Russia canceled its first ruble bond auction in three months after borrowing costs surged to the highest level in more than two months yesterday as the U.S. and EU weighed sanctions.
The Finance Ministry said it pulled tomorrow’s sale, citing “unfavorable market conditions” in a statement on its website today. The yield on Russia’s ruble debt due February 2027 fell nine basis points to 9.14 percent as of 2:31 p.m. in Moscow after jumping 19 basis points yesterday.
Local borrowing costs are set to rise the most in more than a year this month. Already sanctioned for his decision to annex Crimea in March, President Vladimir Putin faces the prospect of further penalties after the U.S. indicated that it believes the Russian military supplied the missile that downed a Malaysian passenger jet last week. Putin counters that his opponents are using the incident for “selfish political gains.”

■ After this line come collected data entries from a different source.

Calculated properties

crystal	symmetry	system	functional	remark	result
InYO$_3$	P6$_3$cm	vanadium replacing In, 1 of 6 replaced	PBEsol	-	substitution energy -1.0 eV
BiBa$_2$KO	P4/mmm	point defect $\mathrm{Vac_{Bi}}$ (q = 0), 40-atom simulation cell	r²SCAN	-	mean outward shift of the defect site's first shell of neighbours 0.050 Å; largest shift of a host atom 0.120 Å
Nb$_{10}$Ti	C2/m	(001)-oriented surface, 6.2-Å-thick slab	MACE-MPA-0 (machine-learned potential)	-	surface energy 2.4 J/m²
AuHfN	Pmmn	(010)-oriented surface, 10.1-Å-thick slab	PBEsol	-	work function 4.1 eV
MgBaS$_2$	Pnma	(100)-oriented surface, 10.7-Å-thick slab	HSE06	-	electron affinity 3.2 eV
CdInPS	R3m	(11-20) surface, 8.3 Å film	r²SCAN	-	ionization potential 5.9 eV
Li$_4$SO	P4/mmm	-	AM05	-	volume 12 Å³ per atom
AuPd$_2$Hf$_2$	Cmcm	(001)-oriented surface, 9.7-Å-thick slab	optB88-vdW	doubtful: it includes the strain energy of another functional's geometry	surface energy 1.8 J/m²
Au$_{12}$Ba	C2/m	point defect $\mathrm{Vac_{Au}}$ (q = 0) (site 2 of 6), 26-atom simulation cell	PBEsol	-	density of states within about 0.4 eV of the Fermi level 0.278 states/eV per atom
BiRh$_2$Ba$_3$O$_9$	P-3m1	point defect $\mathrm{Vac_{Ba}}$ (q = 0) (site 2 of 2), 30-atom simulation cell	PBEsol	doubtful: the moment doesn't fit the electron count, so bands are partly filled on this k-mesh	net spin moment of the cell 7.875 μB; largest spin moment on one atom 0.965 μB
IrCo4Pt	P-3m1	(10-10) surface, 9.0 Å film	r²SCAN	-	work function 4.8 eV
Ba4CaTa3O12	Im-3m	C substituting for O (next to 1 Ta), 8.33% C	LDA	-	density of states within about 0.4 eV of the Fermi level 0.298 states/eV per atom
FeLaSi$_3$	I4mm	-	PBEsol	-	bulk modulus 123 GPa
Mg6Ir2Ag	P-3m1	(0001) surface, 8.5 Å film	r2SCAN+rVV10	-	work function 3.4 eV
Ni$_4$Pd	-	slab cut parallel to the (110) plane, ~9 Å thick ({100} of the parent cubic lattice), outermost Pd replaced by Pt	r²SCAN	-	density of states within about 0.2 eV of the Fermi level 1.230 states/eV per atom; spin polarisation near the Fermi level -73.65 %; largest spin moment on one atom 0.869 μB
CuAu$_2$Y$_3$Mg$_3$	P-62m	(10-10)-oriented surface, 13.0-Å-thick slab	r²SCAN	-	work function 3.2 eV
Y3ScO6	R-3	K substituting for Sc (site 1 of 2), 1 in 4	PBEsol	-	substitution energy 10.9 eV
Pt$_2$BaSb$_2$	C2/m	(110)-oriented surface, 14.3-Å-thick slab	r2SCAN+rVV10+SOC	-	density of states within about 0.2 eV of the Fermi level 0.459 states/eV per atom
ZnCd$_3$S$_2$Te$_2$	Pmm2	point defect $\mathrm{Te_{Cd}}$ (q = 0) (next to 4 S), 32-atom simulation cell	r2SCAN+rVV10	-	net spin moment of the cell 2 μB; largest spin moment on one atom 0.696 μB
TiSiO$_4$	P2$_1$/c	(010)-oriented surface, 8.8-Å-thick slab	PBEsol	-	surface energy 0.9 J/m²
PdTiGe	P-6m2	(11-20)-oriented surface, 10.6-Å-thick slab	r²SCAN	-	mean distance to the nearest neighbour 2.574 Å; distance between the film's outermost nuclei 8.819 Å; shortest distance between two atoms 2.424 Å
AuSrF$_4$	I4/mcm	point defect $\mathrm{Au_{i}}$ (q = 0), 24-atom simulation cell	r²SCAN	-	density of states within about 0.4 eV of the Fermi level 0.261 states/eV per atom
W$_2$GeSi$_3$	P2$_1$/m	(001)-oriented surface, 7.9-Å-thick slab	r2SCAN+SOC	-	surface energy 2.3 J/m²
PtTi$_2$ScN	I4/mcm	point defect $\mathrm{Vac_{Sc}}$ (q = 0), vs. pure elements, 30 atoms/cell	r²SCAN	-	formation energy 4.0 eV
LaAs$_5$	P2$_1$/m	point defect $\mathrm{P_{As}}$ (5-fold site), 1 of 30 replaced	SG4	doubtful: it includes the strain energy of another functional's geometry	substitution energy 0.1 eV
Ag$_7$Pt	Fm-3m	point defect $\mathrm{Vac_{Ag}}$ (q = 0) (next to 10 Ag and 2 Pt), in the platinum-rich limit, using a cell of 32 atoms	PBEsol	-	formation energy 1.2 eV
SiGeS$_2$	C2	-	HSE06+D3	-	volume 25 Å³ per atom
AlAgSiSe$_4$	I-4	point defect $\mathrm{Zn_{Ag}}$, 1 of 5 replaced	r2SCAN+rVV10	-	substitution energy 0.9 eV
VZrF$_6$	I4/mmm	point defect $\mathrm{Va_{Zr}}$ (q = 0), 32-atom simulation cell	r²SCAN	doubtful: the moment doesn't fit the electron count, so bands are partly filled on this k-mesh	net spin moment of the cell 1.417 μB; largest spin moment on one atom 2.135 μB
Mo3WSe6S2	Cm	-	r2SCAN+D3(BJ)-ATM	-	calculated band gap 1.0 eV
Ni2 P2 U1	I4/mmm	neutral nickel vacancy, 25-atom supercell, referenced to the pure elements	TM	doubtful: it includes the strain energy of another functional's geometry	formation energy 0.9 eV
LaAcK$_2$S$_4$	P2/m	point defect $\mathrm{Cu_{i}}$ (q = 0), vs. pure elements, 32 atoms/cell	PBEsol	-	formation energy 1.9 eV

DFT-PBEsol predicts that CSi7 (I-42m) has a bulk modulus B of 114 GPa.

DFT-PBEsol gives cubic NiFe (Pm3̄m, no. 221) (using the FePd cell parameters) a magnetic moment per atom of 1.87 Bohr magnetons per atom. When unstrained Fe0.5Ni0.5 (alloy, Fm-3m) is measured, the saturation moment per atom is 1.56 μB (single crystal, 300 K, disordered, volume magnetization).

DFT-PBEsol gives cubic VZr₃C₄ (Pm3̄m, no. 221) a density ρ of 6.560 g cm⁻³, an average nearest-neighbour interatomic distance of 2.276 Å, a lattice parameter a of 4.552 Å and an average distance from the Zr site to its 6 nearest neighbors of 2.276 Å.

PET-OMat-S (machine-learned potential) gives trigonal GePbCSn (P3m1, no. 156) a formation enthalpy of 0.73 eV atom⁻¹.

DFT-r2SCAN predicts that monoclinic Ge₂Sc₂S₂Te₃ (Cm, no. 8) (P = 1.5 GPa) has a harmonic average of the effective mass of holes over crystal directions of 0.334 m₀.

MACE-MPA-0 (machine-learned potential) gives cubic NiFe₂ (Fd3̄m, no. 227) an atomic volume of 11.8 Å^3/atom.

DFT (LDA) gives orthorhombic PdPtSi₂ (Pmn2₁, no. 31) (remark: doubtful: it includes the strain energy of another functional's geometry) a formation enthalpy of -0.66 eV atom⁻¹.

DFT-HSE06 gives In2GaAs3 (P3m1) a calculated E_g (direct) of 0.163 eV.

PET-OMAD-S (machine-learned potential) predicts that zinc-blende GaN (F-43m) has an atomic volume of 11.4 Å^3/atom. When GaN (P63mc) is measured, the volume is 11.52 Å³/atom (diffraction).

DFT-PBE predicts that tetragonal GaCuSi (P4/nmm, no. 129) (-4.5% (001) biaxial strain, out-of-plane dimension fixed) (remark: doubtful) has a strain energy E_s of 42.85 meV atom⁻¹.

SevenNet-l3i5 (machine-learned potential) predicts that monoclinic Mg₃HgS₃Te (Cm, no. 8) has a formation enthalpy of -0.97 eV atom⁻¹.

DFT-PBEsol predicts that cubic CoHfSi (F4̄3m, no. 216) has a formation enthalpy of -0.63 eV atom⁻¹.

DFT-PBEsol gives RbMnTe2 (I-4m2) (+1.5% biaxial strain in the (001) plane) a lattice parameter a of 4.384 Å, a cell parameter along the c axis of 13.79 Å, a density ρ of 4.958 g cm⁻³, an average nearest-neighbour interatomic distance of 2.877 Å, a minimum first-shell coordination distance d_min of Te of 2.596 Å and a longest Te bond length in the first coordination shell of 2.596 Å. When unstrained RbMnTe2 (I-4m2) is measured, a = 4.539, c = 15.055 Å (single crystal, single-crystal X-ray diffraction).

DFT-PBE predicts that Ni2Ge (Pnma) (-0.75% biaxial strain in the (010) plane) has an electronic DOS in a window of about ±0.4 eV centered on the Fermi energy of 0.494 states/eV per atom, a strain energy E_s of 0.858 meV atom⁻¹ and a mean in-plane normal stress in the tension-positive convention of -1.530 GPa.

DFT-r2SCAN gives a two-dimensional (2D) nanosheet of MoWSe₄ (biaxially strained in plane by +2%) a lowest zone-centre optic mode frequency (negative when imaginary) of 99.51 cm^-1.

PET-OMat-S (machine-learned potential) predicts that orthorhombic HgNi₄Fe₃ (Pmmm, no. 47) (+1.6% (001) biaxial strain, out-of-plane dimension fixed) has a strain energy E_s of 6.166 meV atom⁻¹ and a mean in-plane normal stress in the tension-positive convention of 4.922 GPa.

DFT-r2SCAN gives ZrSSe (C2) an atomic volume of 25.2 Å^3/atom.

AM05 predicts that MAB phase AlMo₂B₂ has an electronic DOS in a window of about ±0.2 eV centered on the Fermi energy of 0.390 states/eV per atom.

LAK gives cubic perovskite caesium lead bromide an atomic volume of 43.0 Å^3/atom. In the lab, CsPbBr3 (Pm-3m) shows a volume of 40.45 Å³/atom (diffraction).

DFT-PBEsol predicts that trigonal Ca₂BaF₆ (P3̄m1, no. 164) has a formation enthalpy of -3.89 eV atom⁻¹.

PW91 predicts that Cs2NiF6 (Fm-3m) (remark: doubtful) has a harmonic average of the effective mass of holes over crystal directions of 6.371 m₀.

DFT-r2SCAN gives orthorhombic AgW (Pmma, no. 51) a formation enthalpy of 0.73 eV atom⁻¹.

DFT-PBEsol predicts that a two-dimensional (2D) nanosheet of PtSnTe₄ has an average nearest-neighbour interatomic distance of 2.719 Å, a geometric thickness (center to center of the outermost atoms) of 3.296 Å, a lattice parameter a of 3.989 Å, a lattice constant b of 6.956 Å and an average distance from the Te site to its 3 nearest neighbors of 2.798 Å.

DFT (LDA) predicts that tetragonal ZnCuS₂ (P4̄m2, no. 115) has a calculated bandgap of 0.00 eV.

rev-vdW-DF2 predicts that trigonal elemental sulfur (P3₂21, no. 154) ((0001)-plane biaxial strain: +1.5%) has an atomic volume of 24.1 Å^3/atom. As measured, unstrained S (Fddd) has a volume of 25.52 Å³/atom (diffraction).

DFT-PBEsol predicts that trigonal Ga₆PAs₃Sb₂ (P3m1, no. 156) has an electronic DOS in a window of about ±0.4 eV centered on the Fermi energy of 0.434 states/eV per atom.

DFT-PBEsol gives Ru2CoSn (P42/mmc) a magnetic moment per atom of 0.61 Bohr magnetons per atom.

DFT-PBE gives Hf2ZrTiO8 (Cmm2) (-3% uniaxial strain along [100]) a lattice parameter a of 6.595 Å, a lattice constant b of 6.806 Å, a cell parameter along the c axis of 6.432 Å, a density ρ of 7.178 g cm⁻³, an average nearest-neighbour interatomic distance of 2.011 Å and a minimum first-shell coordination distance d_min of Hf of 2.023 Å.

DFT-PBE gives Ti8Si7Ge (P2/m) (+2.4% uniaxial strain along [100]) an electronic DOS in a window of about ±0.4 eV centered on the Fermi energy of 0.599 states/eV per atom and a tension-positive uniaxial stress of 0.805 GPa.

DFT-PBEsol gives monoclinic Ga₃In₃N₄Sb₂ (Cm, no. 8) ((100)-plane biaxial strain: -3%) (remark: doubtful) a strain energy E_s of 14.95 meV atom⁻¹.

LAK predicts that tetragonal ZrAl₂SrO₆ (I4̄2m, no. 121) has an effective mass of electrons of 1.24 m₀.

DFT-PBEsol predicts that monoclinic BiTaS₅ (Pm, no. 6) (remark: doubtful: it relaxed to a cell whose proportions differ from the given one's by over 8%) has an atomic volume of 26.3 Å^3/atom.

Computed values

HfUN$_2$ (No. 123) was studied in MACE-MPA-0 (machine-learned potential), where its average volume per atom equals 13.1 Å3/atom.

Within MACE-MPA-0 (machine-learned potential), a tin substitutional on gallium in LaRu$_2$Ga$_2$B (No. 123) (1 in every 8 substituted) is found to have a ΔE$_{sub}$ of 0.47 eV.

Within PET-OMat-S (machine-learned potential), a bismuth substitutional on zinc in Ca$_5$ZnO$_6$ (No. 12) (1 in every 4 substituted) is found to have a ΔE$_{sub}$ of 1.21 eV.

Within rev-vdW-DF2, a two-dimensional (2D) nanosheet of HfZrSSe$_3$ (No. 8) (2-layer-thick film) is found to have a CBM depth below vacuum of 5.40 eV.

Within SevenNet-l3i5+D3(BJ) (machine-learned potential), a two-dimensional (2D) nanosheet of Sr$_2$SnI$_6$ (No. 12) (2-layer-thick film) is found to have an energy of cleavage of 0.18 J/m².

Within DFT (r2SCAN), a neutral barium interstitial in Ba$_2$ScIrO$_6$ (No. 225) (30-site supercell) is found to have a DOS near E$_F$ (about ±0.4 eV) of 0.244 states/eV per atom, a near-E$_F$ spin polarization of -72.59 %, a M$_{tot}$ per cell of 4 Bohr magnetons and a maximum local spin moment of 0.857 Bohr magnetons.

Within DFT (LDA), a NbW$_2$Mo$_4$(110) slab (No. 69) (film thickness 6.4 Å) is found to have a DOS near E$_F$ (about ±0.2 eV) of 0.989 states/eV per atom.

a TiMoAl$_2$(010) slab (No. 44) (film thickness 12.6 Å) was studied in DFT-PBEsol, where its DOS near E$_F$ (about ±0.2 eV) equals 0.686 states/eV per atom.

Within DFT-PBEsol, a silver substitutional on cadmium (site 2 of 3) in Cd$_3$Zn$_4$Te$_7$ (No. 160) (1 in every 9 substituted) (remark: doubtful) is found to have a M$_{tot}$ per cell of 0.436 Bohr magnetons and a maximum local spin moment of 0.040 Bohr magnetons.

Within hybrid DFT (HSE06), the (110) surface of Ag4Cu (P4/mmm) (8.0 Å film) is found to have a calculated bandgap of 0.00 eV.

an IrCo$_4$(100) slab (No. 87) (film thickness 8.4 Å) was studied in DFT (r2SCAN), where its avg. NN distance r$_{NN}$ equals 2.441 Å, its vertical distance between the film's topmost and bottommost nuclei equals 7.561 Å and its minimum atomic pair distance r$_{min}$ equals 2.346 Å.

Within rMS-RPBEl, Ga$_2$AlP$_2$As (No. 25) is found to have a calculated largest gap near E$_F$ of 1.514 eV and a calculated energy of the lowest unoccupied state relative to the highest occupied state of 1.514 eV.

SnPtTa$_4$S$_{12}$ (No. 2) was studied in rev-vdW-DF2, where its calculated bandgap equals 0.00 eV.

A germanium substitutional on aluminum in YAlC (No. 63) (1 in every 12 substituted) was studied in hybrid DFT (HSE06), where its DOS near E$_F$ (about ±0.4 eV) equals 0.150 states/eV per atom.

Within DFT (LDA), Te substituting for Sb (site 1 of 3) in Ga4AlSb5 (I-4m2) (1 in 15) (remark: doubtful: it includes the strain energy of another functional's geometry) is found to have a ΔE$_{sub}$ of 0.41 eV.

Within hybrid DFT (HSE06), a neutral vacancy on the tin sublattice in a sheet of MgSnAt$_4$ (36-site supercell) is found to have a valence band maximum below the vacuum level of 5.86 eV.

An yttrium substitutional on strontium in SrPd$_4$Si (No. 51) (1 in every 4 substituted) was studied in DFT (r2SCAN), where its DOS near E$_F$ (about ±0.4 eV) equals 0.316 states/eV per atom.

A neutral Cu-on-In antisite in ScCu9In2 (C2/m) (36-atom cell, from the pure elements) was studied in r2SCAN+D3(BJ), where its ΔE$_f$ equals 0.70 eV.

Within WC, a (100)-oriented film of ScNi$_2$B$_2$C (roughly 8 angstroms thick, using the ordered phase's crystallographic axes) is found to have an E$_{vac}$ − E$_F$ of 4.44 eV.

Within DFT-PBEsol, a nickel substitutional on vanadium in zircon-type LuVO$_4$ (1 in every 6 substituted) is found to have a M$_{tot}$ per cell of 1 Bohr magnetons and a maximum local spin moment of 0.481 Bohr magnetons.

Within DFT-PBEsol, Sm$_2$Mo$_2$C$_3$ (No. 12) is found to have a formation energy per atom of -0.19 eV atom⁻¹.

Within AM05, a neutral La vacancy in LaRh2P2 (P4/nmm) (40-atom cell, from the pure elements) (remark: doubtful: it includes the strain energy of another functional's geometry) is found to have a ΔE$_f$ of 5.27 eV.

Within DFT (r2SCAN), Se substituting for Sb (site 1 of 4) in Al6NAsSb4 (C2) (1 in 16) is found to have a unit-cell parameter a of 5.757 Å, a lattice constant b of 17.13 Å, a lattice parameter c of 5.783 Å, an average distance from the impurity site to the 4 nearest atoms of 2.542 Å and a volumetric strain based on volume per atom of -0.818 %.

Within SevenNet-l3i5 (machine-learned potential), a neutral vacancy on the oxygen sublattice in Li$_3$BaTa$_4$O$_{12}$ (No. 204) (40-atom host supercell, chemical potentials taken from the elemental phases) is found to have a ΔE$_f$ of 6.41 eV.

Co$_2$CuAl$_2$ (No. 166) was studied in SOGGA, where its DOS near E$_F$ (about ±0.4 eV) equals 1.004 states/eV per atom, its near-E$_F$ spin polarization equals -48.78 % and its maximum local spin moment equals 1.134 Bohr magnetons.

Within BEEF-vdW, a neutral vacancy on the scandium sublattice (site 4 of 4) in Sc$_4$InGa$_3$N$_8$ (No. 156) (48-site supercell) is found to have a calculated largest gap near E$_F$ of 0.862 eV and a calculated energy of the lowest unoccupied state relative to the highest occupied state of 0.000 eV.

Within hybrid DFT (HSE06), BaInGa$_2$Ge (No. 5) is found to have a DOS near E$_F$ (about ±0.2 eV) of 0.214 states/eV per atom.

Neutral molybdenum on the tantalum site (site 4 of 5) in Ta$_7$Mo (No. 47) (32-site supercell) was studied in r2SCAN+D3(BJ)-ATM, where its DOS near E$_F$ (about ±0.4 eV) equals 1.074 states/eV per atom.

Within optB88-vdW, RhAl$_5$ (No. 140) is found to have a DOS near E$_F$ (about ±0.4 eV) of 0.333 states/eV per atom.

MgNiO3 (R-3) was studied in hybrid DFT (HSE06) (remark: doubtful), where its direction-averaged hole mass m$_h$ (harmonic mean) equals 1.474 m_e.

a Bi$_2$Te$_2$Se(010) slab (No. 11) (film thickness 4.3 Å) was studied in DFT (r2SCAN), where its CBM depth below vacuum equals 4.63 eV.

a LaZnPO(100) slab (No. 129) (film thickness 12.0 Å) was studied in r2SCAN+rVV10, where its valence band maximum below the vacuum level equals 4.00 eV.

The government won’t sell bonds when prices are too high, Finance Minister Anton Siluanov said April 1. Before today’s decision, government had canceled eight auctions since the start of the year and voided another four more after bidders sought higher yields than the ministry was prepared to offer.
The government has raised 124 billion rubles ($3.5 billion) from selling OFZ bonds since the beginning of the year and has placed 100 billion rubles in untraded GSO bonds with the Pension Fund. Next year the government plans to increase the gross borrowings on the local market to about 1 trillion rubles, Konstantin Vyshkovsky, head of the Finance Ministry’s debt department, said earlier this month.